- **Work item**:
The entries below contain a line with "SrAg2S2; I41/amd, #141;" and a line with "Sr2YScPd4Zn4; C2/m, #12;". Quote exactly those two lines and all lines between them.

= = = =

{"compound": "SrCa2P2", "space_group": "P6_3/mmc", "method": "HSEsol", "formation energy per atom [eV per atom]": -1.20}
{"compound": "SiNF", "space_group": "P213", "method": "HSE06", "computed E_g^dir [eV]": 5.31}
{"compound": "LiReN2", "space_group": "P6_3/mmc", "method": "HSE06", "computed E_g^dir [eV]": 2.93}
{"compound": "Sc3NiPd2Ga3", "space_group": "P-62m", "method": "r²SCAN", "average volume per atom [A^3/atom]": 16.6}
{"compound": "Ca5(O2)4Cl2", "space_group": "C2", "method": "r²SCAN", "mass density [g/cm^3]": 2.87, "formation energy with respect to competing phases [meV per atom]": 33, "cohesive energy E_c [eV per atom]": 4.63}
{"compound": "Na2ZnSiSe4", "space_group": "C2", "method": "HSE06", "computed band gap [eV]": 3.35}
{"compound": "LiMnVF6", "space_group": "P4_2nm", "method": "r²SCAN", "formation energy per atom [eV per atom]": -3.14}
{"compound": "CaMn4Al8", "space_group": "I4/mmm", "method": "r²SCAN", "mass density [g/cm^3]": 3.81, "formation energy with respect to competing phases [meV per atom]": 16, "cohesive energy E_c [eV per atom]": 3.66, "DOS at the Fermi level [per eV per atom]": 0.44}
{"compound": "Y2CF2", "space_group": "P-3m1", "method": "PBE", "formation energy per atom [eV per atom]": -2.43}
{"compound": "OsTcI4Cl2", "space_group": "C2/m", "method": "r²SCAN+rVV10", "average volume per atom [A^3/atom]": 30.6}
{"compound": "RbNaMn2N2", "space_group": "P4/nmm", "method": "r²SCAN", "formation energy per atom [eV per atom]": -0.31}
{"compound": "AcPO4", "space_group": "P6_222", "method": "r²SCAN", "formation energy per atom [eV per atom]": -3.29}
{"compound": "rhodium orthovanadate", "space_group": "P2_1", "method": "r²SCAN", "mass density [g/cm^3]": 5.96, "formation energy with respect to competing phases [meV per atom]": -41, "cohesive energy E_c [eV per atom]": 5.43}
{"compound": "Cs3AuSn2O3", "space_group": "P-3m1", "method": "DD-r²SCANH with spin-orbit coupling", "computed band gap [eV]": 2.29}
{"compound": "BaMnFe4O8", "space_group": "P3", "method": "r²SCAN+U", "max. atomic moment [Bohr magnetons]": 3.98, "magnetic polarization J [T]": 0.33, "energy by which FM order is favored over the best competing order [meV per magnetic atom]": -304}
{"compound": "Mn2TlAsTe", "space_group": "P4/mmm", "method": "r²SCAN", "average volume per atom [A^3/atom]": 26.2}
{"compound": "elemental selenium", "space_group": "Im-3m", "method": "PBE", "formation energy per atom [eV per atom]": 0.30, "measured": "Se (amorphous, vitreous): formation enthalpy = 5 kJ/mol, or 0.0518 eV/atom (298 K)"}
{"compound": "sodium metaperiodate", "space_group": "P2_1/c", "method": "PBEsol", "average volume per atom [A^3/atom]": 12.9, "measured": "NaIO4 (I41/a): volume = 14.18 Å³/atom (diffraction)"}
{"compound": "UOs", "space_group": "P6_3/mmc", "method": "r²SCAN", "average volume per atom [A^3/atom]": 19.3}
{"compound": "CsCuSCl5", "space_group": "C2/c", "method": "r²SCAN+rVV10", "remark": "the magnetic order is undecided", "net magnetic moment μ [μB/atom]": 0.00}
{"compound": "Rb2ZnPdF6", "space_group": "Fm-3m", "method": "r²SCAN", "mass density [g/cm^3]": 5.08, "formation energy with respect to competing phases [meV per atom]": 13, "cohesive energy E_c [eV per atom]": 3.70}
{"compound": "MgZn2-type CrBe2", "method": "r²SCAN", "formation energy per atom [eV per atom]": -0.27}
{"compound": "SrRh2", "space_group": "Fd-3m", "method": "PBE", "mass density [g/cm^3]": 8.37, "formation energy with respect to competing phases [meV per atom]": -153, "cohesive energy E_c [eV per atom]": 4.59, "DOS at the Fermi level [per eV per atom]": 1.44, "measured": "density = 8.605 g/cm³ (Cu2Mg type (C15))"}
{"compound": "P4TeS4", "space_group": "P2_1", "method": "r²SCAN+D4", "formation energy per atom [eV per atom]": -0.09}
{"compound": "KCr2OF5", "space_group": "P4/mmm", "method": "PBE", "net magnetic moment μ [μB/atom]": 0.00}
{"compound": "Tl3BSe3", "space_group": "P2_1/m", "method": "r²SCAN", "net magnetic moment μ [μB/atom]": 0.00}
{"compound": "MnIrP", "space_group": "F-43m", "method": "r²SCAN", "max. atomic moment [Bohr magnetons]": 3.29, "magnetic polarization J [T]": 0.76, "abs(P(E_F)) [%]": 99, "energy by which FM order is favored over the best competing order [meV per magnetic atom]": 78}
{"compound": "PbZrO4", "space_group": "P2/c", "method": "r²SCAN", "mass density [g/cm^3]": 7.64, "cohesive energy E_c [eV per atom]": 5.63}
{"compound": "RbAgSc2Se4", "space_group": "Cmcm", "method": "r²SCAN+rVV10", "mass density [g/cm^3]": 5.03, "formation energy with respect to competing phases [meV per atom]": 97, "cohesive energy E_c [eV per atom]": 4.39}
{"compound": "calcium superoxide", "space_group": "P4_2/mnm", "method": "r²SCAN", "mass density [g/cm^3]": 2.30, "formation energy with respect to competing phases [meV per atom]": 141, "cohesive energy E_c [eV per atom]": 3.85}
{"compound": "Y2NiFeO6", "space_group": "P2_1/c", "method": "r²SCAN+U", "mass density [g/cm^3]": 5.87, "DOS at the Fermi level [per eV per atom]": 0.125}
{"compound": "ScTaOs2", "space_group": "Fm-3m", "method": "PBE", "mass density [g/cm^3]": 15.47, "cohesive energy E_c [eV per atom]": 7.79, "DOS at the Fermi level [per eV per atom]": 0.11}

Simulation summary

Crystal; Space group; Case; measured; Method; Remark; Result
Cu3Ni2AgIn2; R3m; -; -; optB88-vdW; doubtful: it includes the strain energy of another functional's geometry; heat of formation 0.1 eV per atom
Nb6Re7; R-3m, #166; -; -; GGA-PBEsol; -; volume 16 Å³/atom
MgHg2SSe2; P3m1, #156; -; -; GGA-PBEsol; -; volume 21 Å³/atom
Mg2ZnO3; I4/mmm, #139; biaxial ε_∥ = -1%, (100) plane; -; GGA-PBEsol; -; "lowest zone-center optical phonon frequency (negative if imaginary) 160.2 cm-1; mean clamped-ion dielectric constant 3.810; zero-frequency electronic refractive index (directional average) 1.952"
NaGaTe2; P-4m2, #115; biaxial ε_∥ = -1%, (001) plane; -; GGA-PBEsol; -; "median ħω of optical transitions 4.106 eV; total energy per atom referenced to zero strain 1.209 meV atom⁻¹; average in-plane stress (tensile positive) -0.507 GPa"
Pt3Se2; R32; -; -; r2SCAN meta-GGA; -; "electronic density of states near the Fermi level (within about 0.2 eV) 0.368 states/eV per atom; G_VRH 24.28 GPa; Young's modulus (Voigt–Reuss–Hill average) 68.64 GPa; C11 185.9 GPa; C12 123.0 GPa; C13 87.74 GPa"
C9H5N; P-1; +3% biaxial strain in the (010) plane; -; HSE06+D3(BJ); doubtful: the cell may not be fully relaxed; "theoretical minimum vertical band gap 3.870 eV; hole effective mass (harmonic mean over directions) 3.306 m0"
Ba2CoZnO2S2; P3m1; +3.6% biaxial strain in the (0001) plane; -; r2SCAN meta-GGA; -; volume 22 Å³/atom
Cs4CdZnGe2; C2/m, #12; -; -; r2SCAN meta-GGA; -; hole effective mass (harmonic mean over directions) 0.642 m0
AgIn; P4mm, #99; initial space group Cmm2; -; PBEsol+D3(BJ); -; electronic density of states near the Fermi level (within about 0.2 eV) 0.403 states/eV per atom
WMo2TaO8; P2/m; -; -; GGA-PBEsol; -; volume 11 Å³/atom
Au2HgSiS3Se; Cm, #8; -; -; DFT-LDA; -; volume 21 Å³/atom
Rb4AgH5; R-3m; on the lattice of Rb4KH5; -; GGA-PBEsol; -; theoretical bandgap energy 0.6 eV
Ni4CoCu3O8; R-3m, #166; -; -; BEEF-vdW; -; "electronic density of states near the Fermi level (within about 0.4 eV) 0.945 states/eV per atom; spin polarization P close to the Fermi level -7.46 %; highest spin magnetic moment among all atomic sites 0.260 μ_B"
Au2PdAg; Fm-3m, #225; -; -; AM05; -; volume 16 Å³/atom
HfZrIr2Co2Tl2; P-4m2; -; -; r2SCAN meta-GGA; without LO-TO splitting; ω_max(Γ) 198 cm-1
Ba2GdNbO6; Fm-3m; -; -; HSE06 hybrid DFT; -; theoretical bandgap energy 4.5 eV
Fe2RhCo2NiGa2; P-4m2; -; -; GGA-PBEsol; -; magnetization M 1.1 μB/atom
SrAg2S2; I41/amd, #141; -; -; SevenNet-0 (machine-learned potential); -; "G_VRH 13.67 GPa; Young's modulus (Voigt–Reuss–Hill average) 36.43 GPa; C11 50.73 GPa; C12 16.58 GPa; C13 31.10 GPa; C33 91.71 GPa"
SrCuSeF; P4/nmm, #129; -; SrCuSeF (P4/nmm): band gap = 2.8 eV (film, UV-vis-NIR optical transmission); GW (G₀W₀@HSE06); -; theoretical minimum vertical band gap 2.556 eV
δ-AuSn; P63/mmc; -0.75% uniaxial strain along [0001]; -; AM05; -; "electronic density of states near the Fermi level (within about 0.2 eV) 0.329 states/eV per atom; avg. Fermi velocity v_F 11.74 10⁵ m/s"
C6H4BrNO3; P21/c, #14; -; -; HSE06+D3; -; "theoretical minimum vertical band gap 2.463 eV; hole effective mass (harmonic mean over directions) 1.586 m0"
Mg4Pd3Au; R-3m, #166; -; -; r2SCAN meta-GGA; -; theoretical bandgap energy 0.0 eV
Pt2Mg3; P-3m1; -; -; PET-OMat-S (machine-learned potential); -; B_0 85 GPa
HfVCSi; R3m; -; -; TPSS; doubtful: it includes the strain energy of another functional's geometry; heat of formation -0.6 eV per atom
ZrMn2P2; I4/mmm; -; -; optPBE-vdW; -; electronic density of states near the Fermi level (within about 0.2 eV) 0.793 states/eV per atom
Ag2ScAlO4; R-3m, #166; -; -; GGA-PBEsol; doubtful; hole effective mass (harmonic mean over directions) 1.033 m0
Cu2CdSnS3Se; Cc, #9; -; -; r²SCAN+rVV10; -; theoretical bandgap energy 0.0 eV
Ga3Al4As4Sb3; R3m, #160; -; -; SG4; -; electron effective mass 0.08 m0
Sr2YScPd4Zn4; C2/m, #12; -; -; PET-OMat-S (machine-learned potential); -; volume 22 Å³/atom
Pb3ZrTiRuO9; Amm2; -; -; GGA-PBEsol; -; "electronic density of states near the Fermi level (within about 0.4 eV) 0.221 states/eV per atom; spin polarization P close to the Fermi level -28.96 %; highest spin magnetic moment among all atomic sites 1.065 μ_B"
orthorhombic lead(II) zirconate; -; biaxial ε_∥ = +3%, (001) plane; -; GW (G₀W₀@r²SCAN); -; theoretical bandgap energy 3.8 eV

= = = =

- **Problem solution**:
SrAg2S2; I41/amd, #141; -; -; SevenNet-0 (machine-learned potential); -; "G_VRH 13.67 GPa; Young's modulus (Voigt–Reuss–Hill average) 36.43 GPa; C11 50.73 GPa; C12 16.58 GPa; C13 31.10 GPa; C33 91.71 GPa"
SrCuSeF; P4/nmm, #129; -; SrCuSeF (P4/nmm): band gap = 2.8 eV (film, UV-vis-NIR optical transmission); GW (G₀W₀@HSE06); -; theoretical minimum vertical band gap 2.556 eV
δ-AuSn; P63/mmc; -0.75% uniaxial strain along [0001]; -; AM05; -; "electronic density of states near the Fermi level (within about 0.2 eV) 0.329 states/eV per atom; avg. Fermi velocity v_F 11.74 10⁵ m/s"
C6H4BrNO3; P21/c, #14; -; -; HSE06+D3; -; "theoretical minimum vertical band gap 2.463 eV; hole effective mass (harmonic mean over directions) 1.586 m0"
Mg4Pd3Au; R-3m, #166; -; -; r2SCAN meta-GGA; -; theoretical bandgap energy 0.0 eV
Pt2Mg3; P-3m1; -; -; PET-OMat-S (machine-learned potential); -; B_0 85 GPa
HfVCSi; R3m; -; -; TPSS; doubtful: it includes the strain energy of another functional's geometry; heat of formation -0.6 eV per atom
ZrMn2P2; I4/mmm; -; -; optPBE-vdW; -; electronic density of states near the Fermi level (within about 0.2 eV) 0.793 states/eV per atom
Ag2ScAlO4; R-3m, #166; -; -; GGA-PBEsol; doubtful; hole effective mass (harmonic mean over directions) 1.033 m0
Cu2CdSnS3Se; Cc, #9; -; -; r²SCAN+rVV10; -; theoretical bandgap energy 0.0 eV
Ga3Al4As4Sb3; R3m, #160; -; -; SG4; -; electron effective mass 0.08 m0
Sr2YScPd4Zn4; C2/m, #12; -; -; PET-OMat-S (machine-learned potential); -; volume 22 Å³/atom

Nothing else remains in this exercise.